Deeper Into the Quagmire

Published on Thursday, April 15, 2004 by the Toronto Star
Bush has Recommitted himself to the Same Disastrous Course in Iraq that has brought him, and America, so Much Grief

by Haroon Siddiqui

George W. Bush may have just dug America deeper into the Iraqi quagmire. While American troops are launching new offensives to recapture lost cities -- in effect, trying to re-win the war "won" one year ago -- the president has recommitted himself to the same disastrous course that has brought him, and America, so much grief at home and abroad.

In his Tuesday news conference, and in earlier comments, Bush refused to come down from his mountain of dishonesty.
Besides not answering questions put to him by reporters -- why does he need Dick Cheney to babysit him before the 9/11 commission, and why did he not bestir himself in 2001 despite being warned, specifically, of an Osama bin Laden plot, possibly involving hijackings, to attack New York -- Bush is still peddling his fiction on Iraq, with new twists.

Unfettered by the absence of weapons of mass destruction or proof that Iraq had any links to Al Qaeda or posed any danger to Americans, he continues to insist that "Saddam Hussein was a threat to the region, he was a threat to the U.S."
Continuing the tactics of scaring Americans into supporting him, Bush is now telling them that staying on in Iraq is essential to their safety.

This he does by, first, dismissing widespread Iraqi resistance to American occupation as the work of isolated "violent gangs," Saddam supporters and some foreign terrorists.

If so, why is British Foreign Secretary Jack Straw, contrary to the assertions of his own boss Tony Blair, saying that "it is plainly the fact that large numbers of people -- Iraqis, not foreign fighters -- are engaged in this insurgency"?

Why are Spain, Ukraine and even Kazakhstan threatening to pull their contingents out of Iraq?

Why is Bush phoning the leaders of other coalition countries to shore up their resolve?

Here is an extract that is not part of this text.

{"formula": "Cd2NiO4", "sg": "P4122", "xc": "ML-r²SCAN+U shifted to the HSE06 gap", "n_o(589 nm)": 3.03}
{"formula": "PdLi2Cl6", "sg": "P-31m", "xc": "ML-r²SCAN shifted to the HSE06 gap+SOC", "n_o(589 nm)": 2.48}
{"formula": "Sb3SF7", "sg": "P3m1", "xc": "ML-r²SCAN+U+rVV10 shifted to the HSE06 gap", "n_o(589 nm)": 1.99}
{"formula": "Cr6Bi5Mo4S20", "sg": "P63/mmc", "xc": "ML-r²SCAN shifted to the HSE06 gap", "n_o(589 nm)": 4.35}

Why are members of the American-appointed Governing Council openly criticizing Washington? And why did the U.S.-trained police forces -- said to be 77,000 of them -- melt at the first sight of resistance, and some even join it?

Secondly, Bush has broadened the definition of Iraqi militants as those belonging to the same sort of terrorist network that hit Spain, Indonesia, Pakistan, Israel, America and Yemen in the last few years, as well as American troops in Lebanon as far back as a quarter of a century ago.

Al Qaeda was never present in Lebanon or Israel. But that does not deter the president from his re-election campaign theme: "The defeat of violence and terror in Iraq is vital to the defeat of violence and terror elsewhere, and vital, therefore, to the safety of the American people."

Here is his Henry Kissinger-ian logic:
Having spawned terrorism in a land where it did not exist, America has no choice but to stay in Iraq and fight it.
How? Unlike the American media, which said he did not say much, I thought he did.

America will go it alone.

There will only be a limited role for Europe, perhaps naming the Polish-led division a NATO operation and letting the Atlantic alliance do "border control."

The United Nations is very much needed but only to figure out whom the U.S. should hand over power to on July 1, give legitimacy to the handover and then arrange elections later.

But there's no suggestion the U.N. might get what Kofi Annan has insisted on, short of being handed trusteeship of Iraq: a clear mandate from the Security Council to be fully in charge of the process of the transition to democracy.

America will retain political and, of course, total military control. American troops will remain (that has already been quietly arranged with the Governing Council). In fact, the military presence will increase, given the current turmoil.
Bush has hinted he is in agreement with Gen. John Abizaid, commander of U.S. forces in the Middle East, who wants an additional 10,000 troops -- in order to keep the total at 135,000.